The great apostle of liberty did not fail to excite
at his University a strong attachment to human
rights. His professors believed in them, the students
were jealous of them, and a result is that in
this respect there is no difference between first year
and last year as far as the student's consequence is
concerned. The rights of the raw matriculate are
as sacred as those of the old student who is doing
graduate work and will be defended as promptly.
In such an atmosphere hazing has never occurred,
could not survive. The infliction of indignity and
injury on a "new man" by a gang of associated
bullies would be impossible. Such an association
could not be consciously formed in defiance of the
manly public sentiment which exists here, and if
fatuously attempted in ignorance would be resisted
by voluntary defenders of the assaulted student.

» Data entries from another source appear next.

Relaxed surfaces of Mg2ZnS3 (Cmc21)

Miller indices refer to the conventional cell with roughly a = 11.9 Å, b = 6.8 Å, c = 6.4 Å. A slab's termination, or an adsorbate's site, needn't be the most stable one. Unless it was free, the lattice is the bulk crystal's, which may come from another functional.

A (100) slab (8 Mg, 12 S and 4 Zn atoms), relaxed in r2SCAN with the first 8 atoms held:
24
Lattice="6.3877 0 0 0 6.8505 0 0 0 24.2744" pbc="T T F"
Mg 0.007 1.155 11.136
Mg 3.2 5.695 11.136
S 3.942 1.178 11.18
S 0.748 5.673 11.18
Zn 3.191 2.308 13.094
S 0.844 2.361 13.094
S 4.038 4.49 13.094
Zn 6.385 4.543 13.094
S 4.007 1.14 7.079
S 0.813 5.71 7.079
Zn 6.146 0.759 7.606
Zn 2.952 6.092 7.606
S 0.756 2.232 9.073
Mg 3.224 2.277 9.069
Mg 0.03 4.574 9.069
S 3.95 4.619 9.073
S 3.96 1.19 15.005
S 0.767 5.661 15.005
Mg 0.04 1.152 15.103
Mg 3.234 5.698 15.103
Mg 2.98 2.571 16.732
Mg 6.174 4.279 16.732
S 0.707 2.154 17.192
S 3.901 4.696 17.192

A (110) slab (8 Mg, 12 S and 4 Zn atoms), relaxed in r2SCAN:
24
Lattice="6.3877 0 0 0 6.8517 0 0 0 24.3427" pbc="T T F"
S 4.06 3.876 7.085
S 0.732 6.312 7.119
Mg 3.027 5.947 7.565
Zn 6.162 4.363 7.665
Mg 0.057 0.596 9.142
Mg 3.271 2.852 9.121
S 0.803 2.936 9.16
S 3.983 0.517 9.279
Mg 0.061 4.034 11.226
S 3.99 4.063 11.154
S 0.881 6.346 11.211
Zn 3.234 6.289 11.238
S 4.075 0.505 13.131
Zn 0.04 0.563 13.105
Mg 3.255 2.818 13.117
S 0.797 2.789 13.189
S 0.789 6.335 15.064
S 3.997 3.916 15.183
Mg 0.077 3.999 15.222
Mg 3.251 6.256 15.201
Zn 2.968 2.489 16.678
Mg 6.22 0.905 16.777
S 3.926 0.54 17.223
S 0.866 2.975 17.257

A (310) slab (12 Mg, 18 S and 6 Zn atoms), relaxed in r2SCAN:
36
Lattice="6.3877 0 0 0 11.8661 0 0 0 22.461" pbc="T T F"
S 0.704 0.995 7.033
S 0.835 5.013 7.144
S 0.696 8.845 7.127
Mg 2.941 1.009 7.656
Mg 2.958 8.833 7.693
Zn 2.922 4.98 7.833
Mg 0.088 2.984 8.236
Zn 0.121 6.914 8.226
Mg 0.074 10.888 8.258
S 3.996 3.04 8.401
S 4.103 6.844 8.404
S 3.986 10.869 8.476
S 0.847 6.932 10.527
S 0.823 2.892 10.632
S 0.901 10.957 10.631
Mg 3.294 6.92 10.746
Zn 3.249 10.899 10.744
Mg 3.277 2.943 10.771
Zn 0.055 0.97 11.717
Mg 0.1 4.949 11.716
Mg 0.083 8.925 11.69
S 4.095 0.912 11.83
S 4.017 8.977 11.829
S 4.041 4.937 11.934
S 0.792 1 13.985
S 0.909 5.025 14.057
S 0.802 8.829 14.06
Mg 3.268 0.981 14.203
Zn 3.314 4.955 14.235
Mg 3.282 8.885 14.225
Zn 6.116 6.889 14.628
Mg 6.152 3.036 14.768
Mg 6.135 10.86 14.805
S 3.89 3.024 15.334
S 4.029 6.856 15.317
S 3.898 10.874 15.428

A (010) slab (12 Mg, 18 S and 6 Zn atoms), relaxed in r2SCAN:
36
Lattice="6.3877 0 0 0 11.8682 0 0 0 22.4673" pbc="T T F"
S 4.017 0 7.035
S 3.901 4.009 7.132
S 3.901 7.859 7.132
Mg 6.16 3.971 7.706
Mg 6.16 7.898 7.706
Zn 6.072 0 7.799
Mg 3.277 1.955 8.24
Zn 3.32 5.934 8.244
Mg 3.277 9.913 8.24
S 0.795 1.904 8.409
S 0.795 9.964 8.409
S 0.917 5.934 8.483
S 4.12 5.934 10.52
S 4.014 1.909 10.638
S 4.014 9.96 10.638
Zn 0.075 5.934 10.708
Mg 0.08 1.955 10.782
Mg 0.08 9.913 10.782
Mg 3.274 3.979 11.686
Mg 3.274 7.889 11.686
Zn 3.269 0 11.76
S 0.82 4.025 11.829
S 0.82 7.843 11.829
S 0.926 0 11.947
S 4.111 0 13.984
S 3.989 4.03 14.059
S 3.989 7.839 14.059
Zn 0.126 0 14.223
Mg 0.083 3.979 14.227
Mg 0.083 7.889 14.227
Zn 2.878 5.934 14.668
Mg 2.966 1.964 14.761
Mg 2.966 9.905 14.761
S 0.707 1.925 15.335
S 0.707 9.943 15.335
S 0.823 5.934 15.432

A (100) slab (16 Mg, 24 S and 8 Zn atoms), relaxed in r2SCAN:
48
Lattice="6.3877 0 0 0 13.701 0 0 0 26.1882" pbc="T T F"
S 4.031 1.142 7.103
S 0.837 12.559 7.103
Zn 6.156 0.739 7.643
Zn 2.963 12.962 7.643
Mg 3.285 2.399 9.049
S 3.92 4.715 8.973
S 0.726 8.986 8.973
Mg 0.091 11.302 9.049
S 0.799 2.236 9.081
S 3.993 11.465 9.081
Mg 6.183 4.395 9.444
Mg 2.99 9.306 9.444
S 4.003 1.217 11.149
Mg 3.254 5.656 11.074
Mg 0.06 8.045 11.074
S 0.809 12.484 11.149
Mg 0.076 1.115 11.165
S 0.795 5.689 11.194
S 3.989 8.012 11.194
Mg 3.27 12.586 11.165
Zn 3.271 2.317 13.094
S 0.907 2.364 13.094
S 4.081 4.507 13.094
Zn 0.035 4.552 13.094
Zn 3.229 9.149 13.094
S 0.887 9.194 13.094
S 4.101 11.337 13.094
Zn 0.077 11.384 13.094
Mg 0.076 1.115 15.024
S 4.003 1.217 15.039
S 0.795 5.689 14.994
S 3.989 8.012 14.994
S 0.809 12.484 15.039
Mg 3.27 12.586 15.024
Mg 3.254 5.656 15.114
Mg 0.06 8.045 15.114
Mg 6.183 4.395 16.745
Mg 2.99 9.306 16.745
S 0.799 2.236 17.107
Mg 3.285 2.399 17.139
Mg 0.091 11.302 17.139
S 3.993 11.465 17.107
S 3.92 4.715 17.215
S 0.726 8.986 17.215
Zn 6.156 0.739 18.545
Zn 2.963 12.962 18.545
S 4.031 1.142 19.085
S 0.837 12.559 19.085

While a student's consequence in the University
of Virginia is not determined by any formal reference
to his antecedents, of course his antecedents
may have the determining effect heredity exercises.
No psychological court sits in judgment to destroy
the force of any law of human nature, but the courts
of public opinion are always open to pass upon the
conduct of men and award the station they earn by
talent, industry, or good or evil conduct. The
judgment of the campus is unerring. Naturally the
student's consequence in this arena is at its lowest
state in his first year. He has no brief in the hands
of his judges. But as time passes evidence increases
and the student grows in regard or disfavor
according to his deserving. In the end every man
goes to his place; accident of birth or wealth cannot
put him in any other.

 
[1]

The verb to crib is not in use here. To cheat is not a polite
one, but it has the desired meaning.